Modernism/Modernity 8.2 (2001) 349-350



[Access article in PDF]

Book Review

Fashioning Vienna: Adolf Loos's Cultural Criticism


Fashioning Vienna: Adolf Loos's Cultural Criticism. Janet Stewart. New York: Routledge, 2000. $19.95 (paper).

While Adolf Loos is well known as one of the key representatives of early modernist architecture, holding his own next to such figures as Louis Sullivan, Frank Lloyd Wright, and Otto Wagner, a wider public does not yet know the scope of his work and writings. Janet Stewart's fascinating new study finally provides a corrective to this limited and specialized reception of Loos. Focusing consciously on his cultural criticism, her study situates him in the broader context of the evolving discourses of Viennese and transnational European modernism. Upon his sixtieth birthday in 1930, the author reminds us that such prominent figures as Karl Kraus, Arnold Schönberg, Heinrich Mann, Valery Larbaud, and James Joyce paid tribute by calling for the foundation of a future Loos School of Architecture. In the light of this study, his influence on the analysis of mass culture by Walter Benjamin, Siegfried Kracauer, and Theodor Adorno can also be seen as much more significant than their occasional references to him acknowledge. Part of this obscurity stems from the late and incomplete publication of many of his widely received public lectures. His famous lecture "Ornament and Crime," for example, was given as early as 1908 but was not published until 1929. In fact, struggle over the release of a significant part of his literary estate continues today. Stewart, who has searched the various archives in Vienna, Berlin, Marbach, Tübingen, and Prague, offers a fuller view of the range of Loos's cultural criticism that encompasses intriguing reflections on America, Anglophilia, leisure, traveling, primitivism, food, fashion, social difference, and the space of the city.

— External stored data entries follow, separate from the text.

Relaxed structures from a DFT study of SiCl4 adsorbed on bare Pt(111)

They can include metastable forms and reference structures, such as a clean host or a free molecule. Learned potentials proposed many of the starting structures, and made any amorphous part.

A slab (Cl4Pt64Si), relaxed in r2SCAN+rVV10 with the first 32 atoms held:
69
Lattice="11.1024 0 0 -5.5512 9.615 0 0 0 28" pbc="T T F"
Pt 0 1.603 5
Pt 2.776 1.603 5
Pt 5.551 1.603 5
Pt 8.327 1.603 5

In Stewart's analysis Loos emerges as more complex and contradictory than he has in many earlier accounts that quickly assigned him to classical modernism or else viewed him as an early postmodern anomaly within modernist discourse. Here he comes to life as the unorthodox personality of a simultaneous bourgeois and flâneur, present at both the center and margin of culture, affirming and negating his origin simultaneously. In stressing his indebtedness to bourgeois education and his knowledge of classical antiquity, for example, she rescues him not only from attempts to frame him as an eclectic ironist aloof from tradition but also from those who call him the father of functionalist thought. Rather, as she suggests, he consciously modernized himself after a three-year stay in the United States that allowed him to gain an outsider's perspective upon his own culture. Loos set out to provoke the cultural orthodoxies of the Austro-Hungarian [End Page 349] Empire and he stubbornly cultivates this perspective by drawing attention to the Empire's anachronistic copresence of premodern and modern lifestyles. His advocacy of Anglo-American lifestyles (not to be taken literally) challenges the reluctance of Austro-Hungarian bourgeois culture to become truly modern--and thus contemporary with itself. Much of his knowledge of America and England, as Stewart convincingly proves, is derivative and idealized, fulfilling the rhetorical purpose of a counterreality invoked to provoke and reanimate issues of cultural perception. In his most famous essay, "Ornament and Crime," for example, Loos challenges decorative conventions by exposing the empty rituals of modern ornament that have lost their cultic function yet are maintained at a high cost of labor. Capitalist bourgeois society, he ironically suggests, hides its own capitalism from itself and wastes considerable economic capital pretending to belong to a phantom world of precapitalist culture.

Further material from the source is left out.